Action item: Please list, in order, the names of all the arguments set inside the "agent_pool_profile" block of the Terraform configuration below, leaving out their values.

╭─ Selected excerpt

Terraform v0.11.10
AzureRM Provider v1.20.0
resource "azurerm_kubernetes_cluster" "aks_cluster" {
name = "${var.name}"
location = "${var.region}"
dns_prefix = "${var.name}"
kubernetes_version = "${var.kubernetes_version}"
resource_group_name = "${azurerm_resource_group.aks_resource_group.name}"
linux_profile {
admin_username = "xxx"
ssh_key {
key_data = "${var.ssh_public_key}"
}
}
agent_pool_profile {
count = "${var.node_count}"
name = "agentpool"
vm_size = "${var.vm_size}"
os_disk_size_gb = "${var.os_disk_size}"
os_type = "Linux"
vnet_subnet_id = "${azurerm_subnet.private.id}"
max_pods = 110
}
service_principal {
client_id = "${azurerm_azuread_service_principal.service_principal.application_id}"
client_secret = "${random_string.service_principal_password.result}"
}
role_based_access_control {
enabled = true
azure_active_directory {
client_app_id = "${var.rbac_client_app_id}"

╰─
╭─ The data

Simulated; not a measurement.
{"formula": "Zr4In2CN", "space_group": "P-3m1", "property": "electric field gradients and quadrupole couplings", "method": {"name": "r²SCAN", "program": "dft", "known_error": "In our tests on 74 crystals, 83 quadrupole couplings of various elements lay typically 10% from the measured ones, and within 25% four times in five, though small ones can be far off."}, "notes": ["The gradients are for atoms at rest. Vzz is the tensor's principal value of largest size. A coupling is the size of eQVzz/h, for the isotope's tabulated quadrupole moment Q (Stone, IAEA, INDC(NDS)-0833, 2021). A site's number counts its element's sites in the structure's order.", "Spin–orbit coupling is left out, which can move the gradients at and beside In. In our tests it moved some heavy elements' by next to nothing, and Bi's in Bi₂Se₃ by over half.", "At Zr1, Zr2, C and N, a coarser mesh of k-points may change the gradient by up to a quarter, or by 0.04 × 10²¹ V/m² where it is small."], "values": {"sites": {"Zr1": {"Vzz_1e21_V_per_m2": 5.42, "asymmetry": 0.0, "isotope": "91Zr", "quadrupole_coupling_size_MHz": 23.1, "highest_NQR_line_MHz": 6.92}, "Zr2": {"Vzz_1e21_V_per_m2": 3.56, "asymmetry": 0.0, "isotope": "91Zr", "quadrupole_coupling_size_MHz": 15.2, "highest_NQR_line_MHz": 4.55}, "In": {"Vzz_1e21_V_per_m2": -25.7, "asymmetry": 0.0, "Vzz_axis": "along c", "isotope": "115In", "quadrupole_coupling_size_MHz": 479, "highest_NQR_line_MHz": 79.9}, "C": {"Vzz_1e21_V_per_m2": 0.18, "asymmetry": 0.0}, "N": {"Vzz_1e21_V_per_m2": -0.46, "asymmetry": 0.0, "isotope": "14N", "quadrupole_coupling_size_MHz": 0.226, "highest_NQR_line_MHz": 0.17}}}, "structure": {"cell": {"a": 3.344, "c": 14.838}, "sites": [["Zr", "2d", "1/3", "2/3", 0.0836], ["Zr", "2d", "1/3", "2/3", 0.4188], ["In", "2d", "1/3", "2/3", 0.7476], ["C", "1a", 0, 0, 0], ["N", "1b", 0, 0, 0.5]], "relaxed_in": "r²SCAN", "starting_structure": "a calculated one from the Open Quantum Materials Database"}, "ground_state": {"method": "r²SCAN", "program": "dft", "energy_above_hull_meV_per_atom": 0, "magnetic_order": "none"}, "notes_on_the_results": {"notes": ["By Löwdin's projections, In's p orbital along the axis of Vzz holds 1.06 electrons, and the two across it 0.63 each on average. These counts move charge from anions to cations, so they compare only between sites with like neighbours, and to about 0.03 electron. In our tests such counts followed large changes of a gradient, but not always those of about 10%."]}, "run_times": {"this_property": ["r²SCAN single point with electric field gradients, 2 runs (8 atoms): 9 s (1,805 k-points) and 17 s (3,042 k-points) on 16 vCPUs (AMD EPYC).", "r²SCAN single point (8 atoms, 900 k-points): 20 s on 4 vCPUs (AMD EPYC).", "Together these used 8.3 vCPU-minutes."]}}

╰─

Written solution:
- count
- name
- vm_size
- os_disk_size_gb
- os_type
- vnet_subnet_id
- max_pods